Churchill Announces Shift in Purse Monies
Updated: Saturday, November 13, 2010 10:12 AM
Posted: Friday, November 12, 2010 2:48 PM
Effective Nov. 17, Churchill Downs will raise overnight race purses 6.3% because of higher than expected all-sources wagering levels through the early stages of the 21-day fall meet.
Overnight purses will be increased 10%, but projected Kentucky Thoroughbred Development Fund (KTDF) award money will be reduced by 20% because of a shift in the wagering mix. The net result will be a 6.3% increase for the final 10 days of the meet.
Purses for overnight races—which include allowance, maiden special weight, claiming and maiden claiming events—will rise by an approximate blended average of $3,000 per race.
Total overnight purses for the meet are projected to be $6.4 million, up from the original forecast of $6.2 million. The daily average purse distribution (not including the Nov. 5-6 Breeders’ Cup World Championships programs) will be approximately $437,000 per day.

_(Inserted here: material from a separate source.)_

DFT results

When the (11-20) face of rhombohedral ordered Ga<sub>0.5</sub>Al<sub>0.5</sub>P (R3m) (9.7 Å film) is calculated with PET-OMAD-S (machine-learned potential), the surface energy γ is 1.0 J/m2. We ran MACE-MPA-0+D3(BJ) (machine-learned potential) on In<sub>Zn</sub> in cubic zinc telluride (1 in 16) and found that its energy of substitution is 0.4 eV. When the (110) face of tetragonal ordered PbS<sub>0.5</sub>Se<sub>0.5</sub> (P4mm) (12.3 Å film) is calculated with LDA (remark: doubtful: it includes the strain energy of another functional's geometry), the surface energy γ is 0.4 J/m2. We ran PBE on rhombohedral Rh-Co compound RhCo (R-3m) and found that its a is 2.643 angstrom and its c-axis lattice parameter is 12.73 angstrom. We ran PBEsol on V<sub>S</sub><sup>0</sup> (site 4 of 5) in trigonal Zn<sub>6</sub>S<sub>5</sub>Se (P3m1) (36-atom cell) and found that its mean outward NN displacement Δr around the defect is -0.315 angstrom and its maximum host-atom displacement is 0.563 angstrom. When the (100) surface of HfPtGe2 (Pmn21) (5.7 Å film) is calculated with PBE (remark: doubtful: it includes the strain energy of another functional's geometry), the surface energy γ is 1.3 J/m2. When the (10-10) face of rhombohedral TiTaC<sub>2</sub> (titanium tantalum carbide) (R-3m) (4.5 Å film) is calculated with PBE, the mean density of states in a window of roughly ±0.2 eV centred on E<sub>F</sub> is 0.719 states/eV per atom. We ran PBE+D3(BJ) on a 2D sheet of rhombohedral YZrCl<sub>2</sub> (yttrium zirconium chloride) (R3m) (1 layer) and found that its mean density of states in a window of roughly ±0.2 eV centred on E<sub>F</sub> is 0.919 states/eV per atom. We ran PBE on monoclinic ordered Hf<sub>0.5</sub>Zr<sub>0.5</sub>SnSe<sub>4</sub> (C2) (remark: doubtful: it includes the strain energy of another functional's geometry) and found that its ΔH<sub>mix</sub> relative to ZrSnSe<sub>4</sub> (I-4) and HfSnSe<sub>4</sub> (I-4) is 0.045 meV per atom. When a neutral Pt vacancy in LaPt4In (F-43m) (24-atom cell, from the pure elements) is calculated with PBE (remark: doubtful: it includes the strain energy of another functional's geometry), the E<sub>f</sub> is 1.5 eV. When Ga<sub>Si</sub> in hexagonal ordered Ge<sub>1.5</sub>Si<sub>1.5</sub>N<sub>4</sub> (P-6) (1 in 6) is calculated with LDA, the energy of substitution is 3.5 eV. We ran PBEsol on Ag<sub>Cd</sub> in monoclinic Be<sub>3</sub>CdO<sub>4</sub> (beryllium cadmium oxide) (Pm) (1 in 4) and found that its energy of substitution is 2.1 eV. When a (11-20) thin film of NaCrSe<sub>2</sub> (sodium chromium selenide) (about 8 Å thick (on the ordered crystal's own axes), with Cu for the outermost Na) is calculated with PBE, the largest atomic spin magnetic moment is 2.894 μB. We ran PBE on Cd<sub>Mg</sub><sup>0</sup> in trigonal MgCdZnO<sub>3</sub> (magnesium cadmium zinc oxide) (P3m1) (24-atom cell, from the pure elements) and found that its E<sub>f</sub> is 3.9 eV. We ran vdW-DF-cx on tetragonal ThCoSi<sub>3</sub> (thorium cobalt silicide) (I4mm) and found that its mean density of states in a window of roughly ±0.4 eV centred on E<sub>F</sub> is 0.374 states/eV per atom. When Se<sub>I</sub> in rhombohedral Hg<sub>2</sub>AsI (R3m) (1 in 7) is calculated with LDA, the a is 4.405 angstrom, the c-axis lattice parameter is 22.13 angstrom, the average distance from the dopant site to its 4 nearest neighbors is 2.695 angstrom and the relative variation of the volume per atom is -2.294 %. When the (100) face of orthorhombic TiWO<sub>5</sub> (titanium tungsten oxide) (Pmn2<sub>1</sub>) (7.6 Å film) is calculated with PBE, the surface energy γ is 0.4 J/m2. When rhombohedral Ga<sub>4</sub>C<sub>3</sub> (gallium carbide) (R-3m) is calculated with PBE (remark: doubtful: the gap is so narrow that the bands may be inverted), the CBM effective mass is 0.21 m_e. When Si<sub>As</sub> (site 5 of 6) in monoclinic Ga<sub>2</sub>AlAs<sub>3</sub> (gallium aluminum arsenide) (Pm) (1 in 12) is calculated with PBE (remark: doubtful), the net μ<sub>spin</sub> per cell is 0.228 μB and the largest atomic spin magnetic moment is 0.021 μB. When F<sub>O</sub> in tetragonal hafnium oxide (25% F) is calculated with PBE, the calculated HOMO-LUMO gap is 0.000 eV. We ran LDA on rhombohedral Ti<sub>2</sub>CN (R-3m) and found that its E<sub>f</sub> is -1.6 eV atom⁻¹. When the (11-20) face of hexagonal CaGa<sub>2</sub>P<sub>2</sub> (calcium gallium phosphide) (P6<sub>3</sub>/mmc) (5.8 Å film) is calculated with PBE+D3 (remark: doubtful: it includes the strain energy of another functional's geometry), the surface energy γ is 1.1 J/m2. We ran r2SCAN on cubic ordered LiZnAs<sub>0.75</sub>P<sub>0.25</sub> (P-43m) and found that its CBM effective mass is 0.30 m_e. When the (110) face of chalcopyrite silver gallium selenide (8.4 Å film) is calculated with SCAN, the ionization energy is 5.9 eV.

The KTDF is administered by the Kentucky Horse Racing Commission (KHRC) and consists of money allocated to the fund through an excise tax imposed on all tracks conducting pari-mutuel wagering under the jurisdiction of the KHRC. The funds are intended to promote, enhance, improve and encourage development of thoroughbred breeding in Kentucky.
“There’s been a recent shift in the way purse money is being earned and the funds are being reallocated accordingly,” said Kevin Flanery, president of Churchill Downs racetrack. “While we’re delighted that our horsemen will be competing for larger-than-anticipated purses over the final 10 days of the fall meet, our purses remain well shy of their highest levels of recent years, and the pressure to compete against racetracks which have their purses fueled by slot machine and casino revenues continues to intensify.
“This 6.3% increase in overnight purses is good news because it stems from a stronger than anticipated wagering in the early stages of our boutique Fall Meet. However, these slight increases aren’t long-term solutions to the problems facing Kentucky’s signature industry; it merely eases the growing pressure on our horse industry as we wait for the Kentucky legislature to authorize slots at our state’s tracks, allow us to invest in Kentucky jobs and take on those out-of-state tracks that now possess a huge competitive advantage.”
Churchill Downs’ fall meet continues through Nov. 28.